This morning’s edition of the Cecil Whig has an article on the Ethics Commission complaint filed by Bob Litzenberg. Having watched this matter unfold at meeting after meeting for months now, we believe this is a good piece of reporting, digging into the story and presenting a balanced view of what’s transpired as Bob Litzenberg tried to get someone to answer to his complaint.
The town contributed $65,000 to the nonprofit, which has a budget of $215,000, according to the daily paper. About $68,000 of that revenue stream comes from Maryland Department of Housing and Community Development’s Façade Grant Program, a pass through initiative that allocates funds to Main Street merchants working to fix up store fronts.
Commissioner Jablonski told the Whig that she checked with the town attorney when she filed for office and he determined that her position was not a conflict of interest.

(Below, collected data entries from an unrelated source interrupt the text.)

r2SCAN run on GaN (gallium nitride), complex formed by a substitutional P impurity at the N site and the H interstitial, charge +1, Cs symmetry (remark: the structure may be metastable in r2SCAN) finished: H-N bond distance at the defect site = 1.022 angstrom, net μ_spin = 0 Bohr magnetons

With PBE0-D3(BJ)//ωB97X-D3(BJ), we obtain for loss of neutral NC4H8 on electron ionization of gas-phase Si(NC4H8) to leave Si⁺ and 2 free electrons (ligand: pyrrolidino) (remark: not checked against measurements) a thermochemical onset at 0 K of 11.99 eV.
Calculations on 2H-phase WS2 (P63/mmc) with 4.17% V-for-W substitution (dopant concentration 7.7×10²⁰ cm⁻³) (bulk layered compound, periodic impurities in the neutral charge state, lattice vectors from r2SCAN+rVV10 before doping, SOC off) with LAK on r2SCAN+rVV10 geometries (remark: the same calculation in HSE06 missed its lab check) yield a rigid-band m*_opt of the dopant-free host at matched hole concentration of 0.776 m0 and a bare plasma energy for the same number of holes in the rigid bands of the undoped host of 1.17 eV.
With RPBE, we obtain for LuNi2Ge2 (space group I4/mmm) (remark: not checked against measurements) a (ρ₀λ)_a, constant mean free path of 12.7 ×10⁻¹⁶ Ω m², a c-axis ρ₀λ figure of merit in the constant-mean-free-path approximation of 8.80 ×10⁻¹⁶ Ω m² and a direction-averaged ρ₀λ product (constant mean free path approximation) of 11.1 ×10⁻¹⁶ Ω m².
Calculations on the reaction C11H19O2* + H2O → Hthd + OH* at a full inhibitor layer of 2,2,6,6-tetramethyl-3,5-heptanedione (enol) (bound by Hthd → C11H19O2* + ½ H2; 1.3 per nm²) on bare tungsten(110) (1.48 nm² surface unit cell) with optB88-vdW//r2SCAN+rVV10 (remark: r2SCAN+rVV10 missed its lab check on layers' densities and losses) yield an energy of the adsorbed products relative to the separated reactants of -0.10 eV, an E(separated products) − E(separated reactants) of 2.39 eV, a reaction energy between isolated reactants and isolated products, surface annealed of 2.12 eV and a by-product desorption energy of 2.48 eV.
Calculations on H2PO4⁻-assisted hydrolysis of the Si–N bond in SiF3-N(SiH3)2 (a silicon nitride cluster model) in aqueous solution (3 additional explicit H₂O, etchant at 1 mol L⁻¹, alternative pathway (associative) rather than the lowest found) with r2SCAN-D4/SMD//B3LYP-D4 (remark: this method missed its lab check; ωB97M-V's Si-N barriers are far below those from measured etch rates) yield a Δ‡G at 25 °C (greatest increase from the reactants or any preceding local minimum) of 54.3 kJ/mol.
With r2SCAN+rVV10, we obtain for the reaction APTES → C9H22NO3Si* + H* (by N-H scission; APTES = (3-aminopropyl)triethoxysilane) on non-crystalline Al2O3 with 7.2 surface OH groups per square nanometer (1.11 nm² surface unit cell) (remark: crowded by its periodic images; one patch of a glass that a learned potential made; the slab has a lower form) a d_TS(H–O) of the bond formed in the reaction of 1.02 Å, a d_TS(N–Al) of the bond formed in the reaction of 1.85 Å, a N–H separation at the saddle point for the bond that breaks of 1.80 Å and a lower bound on the saddle-point imaginary frequency of 227 cm-1.
Calculations on the dipolar dissociation (DD) channel e⁻ + RuH2(CO)4 → H⁻ + [RuH(CO)4]⁺ + e⁻ (gas phase) with ωB97M-V//ωB97X-D3(BJ) (remark: not checked against measurements) yield a thermochemical onset at 0 K of 9.13 eV.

The Whig reported that the attorney refused to comment Wednesday, but aired his opinion yesterday evening at the town workshop, a meeting where the public is not allowed to speak.
According to the town ethics code, officials and employees may not be “directly or indirectly interested in any service or materials furnished to the town, nor receive any emoluments or profit from such services or materials beyond the salary paid to him.” The code also states that they cannot “hold any outside employment relationship that would impair their impartially or independence of judgment.”